The bustle of the cleanup still hasn’t reached some places. Several miles (kilometers) north of the industrial city of Kamaishi, crumpled cars sat in living rooms and atop buildings. Houses washed from their foundations teetered on their sides.
Around 210,000 people have no running water and, following Monday’s aftershock, more than 240,000 people are without electricity.
The government has not said how long it will take to clear areas crushed by the wave, which is thought to have caused as much as $310 billion in damage.
It’s unclear how the rebuilding will be funded since the disaster slammed Japan’s economy just as it was beginning to emerge from a downward spiral. The International Monetary Fund’s World Economic Outlook released Monday forecast 1.4 percent economic growth this year, down 0.2 percentage point from the January forecast. Rebuilding should eventually spur growth, though, the forecast said.
With the school year starting this month and most of the homeless living in gyms, officials are facing pressure to move people quickly into temporary housing. But in places, temporary housing is a distant dream. And sometimes, even the shelters provide no haven.
At one dilapidated high school, the mayor of Minami Soma — a city pummeled by the wave and straddling the nuclear evacuation zone — told those sheltering there they would have to leave next week because of concerns about the soundness of the building.
Most took the bad news with resignation, but they know it means they’ll have to move farther away from their homes. For some, it feels like moving backward, rather than forward.

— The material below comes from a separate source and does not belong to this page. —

DFT results

[LAK] Zn2OCl2 in Fddd, +1.5% uniaxial strain along [001]: calculated band-gap energy = 3.16 eV
[hybrid DFT (HSE06)] C14 Laves phase TiCr2, (0001) in-plane biaxial strain of -3%, no out-of-plane cell relaxation: calculated band-gap energy = 0.00 eV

“I have a baby, and this is really hard on us,” said Aya Satake at the girls’ high school in Soma, which neighbors her hometown.
“I’m afraid of staying here, but I’m also nervous about leaving and starting over in a new place with strangers,” she said as she cradled her 1-year-old.

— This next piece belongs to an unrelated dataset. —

When Ni2CuAg5 in P2/m is calculated with EAM (force field), the Hill shear modulus is 38.08 GPa, the Young's modulus E in the Hill approximation is 103.1 GPa, the highest Γ-point phonon frequency of the simulation cell is 221.8 cm⁻¹, the ΔE_mix vs. R-3m NiCu3 and R-3m NiAg3 is 30.60 meV atom⁻¹, the Poisson's ratio from the Hill-averaged bulk and shear moduli is 0.354 and the longitudinal sound velocity vl (polycrystalline) is 4.156 km/s.

When CaMgAsO4F in C2/c (at 12 GPa) is calculated with r2SCAN meta-GGA, the lattice parameter along the a axis is 6.458 Å, the b-axis length is 8.750 Å, the lattice constant c is 6.744 Å, the calculated density is 4.215 g/cm³, the avg. NN distance rNN is 1.783 Å and the min. Ca–1NN distance is 2.199 Å. In the lab, CaMgAsO4F (C2/c) shows a = 6.683, b = 8.95 Å (X-ray diffraction, on the paper's own axes). In the lab, CaMgAsO4F (tilasite, C2/c) at ambient pressure shows a density of 3.7 g/cm³.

In all, nearly 190,000 people have fled their homes, the vast majority of whom are living in shelters, according to the national disaster agency. About 85,000 are from the cleared zone around the nuclear plant; their homes may be intact, but it’s not known when they’ll be able to return to them.
Yutaka Endo said he feels like his life has been put on hold because of the nuclear crisis.

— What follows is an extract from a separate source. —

First-principles data

At the r2SCAN+rVV10 level, ZrPt2S2Te4 (P3m1) (at 1.5 GPa) shows a volume of 23.3 Å³/atom.
At the r²SCAN level, rubidium telluride (P4/nmm) shows a volume of 47.7 Å³/atom.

He fled Minami Soma and has been living in a shelter in Fukushima city for three weeks with his family.
“I can’t make any plans because of the nuclear crisis. My home was fine, but I can’t go back there because it is in a restricted area,” said the 32-year-old who used to tend bar. “I need to find a new job and a place to live so that we can get out of here. But I can’t do anything until these zones are lifted.”
Ryokou Sasaki said he and his elderly parents are in the same position. They’ve applied for temporary shelters, and are waiting to hear back.
He recently moved back home — to the northeastern port city of Kamaishi — to help his parents’ with their fishing business.
“We’re not in a place yet where we can even think about rebuilding the business yet,” said the 40-year-old. “They seem to have given up.”